Switch systems enable the routing of test equipment signals to multiple devices or test  points, allowing for efficient measurement of multiple parameters. This is achieved through automatic sequential connection and disconnection of test equipment to the devices or test points.

Two specific use cases that are particularly relevant to me are PCB testing and measurement of analog sensors. While companies like Keithley offer specialized systems that would suffice for these tasks, I prefer a more hands-on approach so I decided to build my own system.


I initially wanted to create a board that could be controlled directly from my Keithley 2450 digital I/O pins, but as I continued to work on the project, I added more and more features, resulting in a more flexible board that included:

  • Signal rating of 200 V (100 V switching) and 1A (500 mA switching).
  • 4 shrouded banana jacks input/output and sense connectors.
  • 16 contact terminal block usable in single, 2- and 4-wire mode.
  • Reed relays.
  • Double isolation.
  • 3 sources of power: USB, 5-V pins and J-Link JTAG connector
  • USB, 5-V pins, and WIFI control.
  • A J-Link JTAG connector.
  • Power, TX, RX and relay status LEDs.
  • An RGB programmable status LED.
  • 10 x 10 cm, 4 layer PCB with ground on both inner layers.
  • ESP32 MCU.
  • Silicon Labs CP2102 USB bridge.

Implementation Details

In the following paragraphs, I will attempt to provide an explanation for the reasoning behind some of the decisions made during the design phase.


If there is one area where one does not want to cut corners that area is safety.
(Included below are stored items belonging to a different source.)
LDA predicts that MnP-type vanadium(II) sulfide (uniaxial [100] strain of -0.8%) has a density of states N(E) averaged over approximately EF ± 0.2 eV of 0.935 states/eV per atom.
HSE predicts that cubic BaSrCrNbO6 (space group F-43m) (ferromagnetic configuration) has a highest spin magnetic moment among all atomic sites of 2.810 μB.
r²SCAN predicts that Ba2LuO3F (space group P4/nmm) has a hole effective mass (harmonic mean over directions) of 1.431 m_e.
SCAN gives trigonal RaMnTeO6 (space group P312) (pressurized to 2 GPa) a hole effective mass (harmonic mean over directions) of 2.504 m_e and a highest spin magnetic moment among all atomic sites of 2.710 μB.
HSE predicts that In5Ga3As8 (space group Pm) has a calculated direct gap Eg,dir of 0.456 eV.
HSE predicts that PbCdSe2 (space group P3m1) (at 6 GPa) has a calculated band-gap energy of 1.08 eV.
GGA-PBEsol predicts that A-type scandium(III) oxide has an atomic volume of 10.9 Å3/atom. When Sc2O3 (Ia-3) is measured, the volume is 11.92 Å³/atom (diffraction).
GGA-PBEsol gives hexagonal CsTaBr3 (space group P6_3/mmc) (constrained to the CsTaCl3 lattice) (remark: doubtful: the k-mesh, or the interpolation on it, may be too coarse) a density of states N(E) averaged over approximately EF ± 0.2 eV of 0.282 states/eV per atom.
HSE gives PtNi6Cu (space group P4/mmm) an atomic volume of 12.1 Å3/atom.
SOGGA11 predicts that orthorhombic Mn5Co6Si (space group Immm) has a density of states N(E) averaged over approximately EF ± 0.4 eV of 0.782 states/eV per atom, a degree of spin polarisation around EF of 57.73 % and a highest spin magnetic moment among all atomic sites of 2.694 μB.
r²SCAN predicts that Pd2Ni3B2 (space group C2/m) has a formation energy from the elements of -0.23 eV per atom.
r²SCAN gives tetragonal WGe2 (tungsten digermanide) (space group I4/mmm) (+2.4% isotropic strain within the (001) plane) a density of states N(E) averaged over approximately EF ± 0.2 eV of 0.184 states/eV per atom, a mean Fermi speed of 4.350 10⁵ m/s, an energy difference ΔE with respect to the unstrained lattice of 21.97 meV/atom and an avg. in-plane stress (+ = tension) of 9.346 GPa.
rMS-RPBEl predicts that tetragonal NbPdAg (space group I4mm) (constrained to the ZrPdAg lattice) has a mean Fermi speed of 1.594 10⁵ m/s.
r²SCAN predicts that layered perovskite strontium pyroniobate (space group Cmc2_1) (-3% isotropic strain within the (001) plane) has a lattice parameter along the a axis of 3.846 Å, a b lattice parameter of 26.10 Å, a lattice parameter c of 5.927 Å, a density of 5.283 g/cm³, a mean nearest-neighbour (NN) spacing of 1.995 Å and a minimum first-shell coordination distance d_min of O of 1.803 Å. Measurements on Sr2Nb2O7 (Cmc21) find a = 3.933, b = 26.726, c = 5.683 Å (diffraction, on the paper's own axes). Measurements on unstrained Sr2Nb2O7 (Cmc21) find a density of 5.206 g/cm³ (from XRD lattice parameters).
r²SCAN gives monoclinic V4CuAgGa2 (space group Pm) a formation energy from the elements of -0.05 eV per atom.
LAK gives tetragonal AuCu2Al (space group P4/mmm) a density of states N(E) averaged over approximately EF ± 0.2 eV of 0.282 states/eV per atom and a mean Fermi speed of 11.15 10⁵ m/s.
r²SCAN gives In4GeSb2Se (space group I-42m) (remark: doubtful: two programs disagree under PBEsol) a density of 5.462 g/cm³.
PBEsol+U predicts that trigonal PbMnZnF6 (space group P312) has a highest spin magnetic moment among all atomic sites of 4.664 μB.
HISS predicts that orthorhombic TiNbRh6In4 (space group Cmmm) has a density of states N(E) averaged over approximately EF ± 0.4 eV of 0.383 states/eV per atom.
GGA-PBEsol gives Ba3Sr3Ir3Al2Ga (space group Cm) (+0.8% uniaxial strain along [010]) a density of states N(E) averaged over approximately EF ± 0.4 eV of 0.834 states/eV per atom, an energy difference ΔE with respect to the unstrained lattice of 0.116 meV/atom and a uniaxial stress σ (positive in tension) of 0.172 GPa.
optB88-vdW predicts that orthorhombic Y3InS6 (space group Cmc2_1) (remark: doubtful: it includes the strain energy of another functional's geometry) has a formation energy from the elements of -2.08 eV per atom.
HSE03 gives cubic Rb2CsRuF6 (space group Fm-3m) a magnetic moment per atom of 0.10 μB per atom.
r²SCAN gives tetragonal CoOF (cobalt(III) oxyfluoride) (space group P4_12_12) (constrained to the TiOF lattice) a magnetic moment per atom of 1.33 μB per atom.
HISS predicts that LaNi4Ga2Al (space group R-3m) has a density of states N(E) averaged over approximately EF ± 0.2 eV of 0.462 states/eV per atom.
PBEsol+D3(BJ) gives trigonal SnCd3STe3 (space group P3m1) a calculated band-gap energy of 0.00 eV.
r2SCAN+rVV10 gives MgGeIn2O5 (space group P3m1) an atomic volume of 12.5 Å3/atom.
SevenNet-l3i5 (machine-learned potential) predicts that IrCuS4 (space group Cmmm) has an atomic volume of 17.7 Å3/atom.
r²SCAN gives rhombohedral TaGaO2 (space group R-3m) an atomic volume of 12.9 Å3/atom.
EAM (force field) gives Fe3CoPt2 (space group P2/m) (-3.6% biaxial strain in the (010) plane) an energy difference ΔE with respect to the unstrained lattice of 24.63 meV/atom and an avg. in-plane stress (+ = tension) of -8.712 GPa.
r2SCAN+D3(BJ) gives triclinic C10H6Cl6N2O2 (space group P-1) (remark: doubtful: it includes the strain energy of another functional's geometry) a formation energy from the elements of -0.29 eV per atom.
EAM (force field) gives orthorhombic NiPd3Au3Al (space group Ama2) (remark: doubtful: it relaxed to a cell whose proportions differ from the given one's by over 8%) a G_VRH of 39.03 GPa, a Young's modulus (Voigt–Reuss–Hill average) of 108.0 GPa, a highest zone-center phonon frequency of the computed cell of 272.8 cm^-1, an energy relative to the ordered C2/c structure of -3.265 meV/atom, a Poisson's ratio νH in the Hill approximation of 0.384 and an isotropic aggregate VP of 3.933 km/s.
TASK gives CaCdPH (space group P63mc) (-2% biaxial strain in the (0001) plane) an electron effective mass m* of 0.45 m_e.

Since the board will be used with an SMU capable of delivering up to 200 V, and considering that it can operate connected through a USB to a PC, the last thing one wants is for the energy flow through an unexpected path and end up burning a computer, and SMU, or shocking the user. For the same reason may main concern during the design was to keep it contained within the tracks designed for that purpose. For this, I increased the track clearance to the maximum that I could within the constrained 100 x 100 mm PCB space, which ended up being 1.4 mm. To add an extra layer of safety I isolated the switching section from the low voltage section that contains the USB 3 connector, the 5 V pins, and the JTAG pins using an Analog ADuM6400. I used a clerance of  6.5 mm for the top and bottom layers and 0.5 mm for the internal layers. To reduce radiated noise I overlapped the inner ground planes so as to capacitively couple them.

Switching topology

When selecting a relay, it is important to consider the trade-offs between different types. In my case, I opted for reed relays over electromagnetic relays due to their longer lifespan, despite the fact that electromagnetic relays typically handle higher currents. I also chose reed relays over solid state relays, as they have more suitable characteristics such no current leakage even though solid state relays may have a longer lifespan and handle higher currents.

To keep the relay count and PCB real-estate low I went for an 2- and 4-wire design. The network operates as either 8 2-wire channels or as 4 4-wire channels, but by manually connecting the positive and negative input channels it is possible operate it as 16 single wire channels.

Switching topology


Power can be provided from three different 5 V power sources: the USB connector, the J-Link connector and the digital I/O connector. In the non-isolated section of the PCB, two rails are employed: one that is powered by the 5 V source and another that provides 3.3 V via an LDO. In contrast, the isolated section operates solely on a single 5 V rail, which is powered by the Analog ADuM6400.


The board was manufactured and assembled by JLPCB. In order to minimize expenses, the connectors (including banana, screw, USB, and 2.54 mm), the reed relays, the RGB LED, and the back side diodes were purchased from AliExpress and soldered manually at home.

Switch Board

Luckily I committed only two mistakes in the design. The first was a pull-up resistor that led to misconfiguration of the microcontroller module. The second was mistakenly setting the UART LEDs to turn off during transmission instead of the opposite way. The former mistake was rectified easily by removing the resistor, whereas for the latter, I opted not to correct it, as it did not affect the board’s functionality.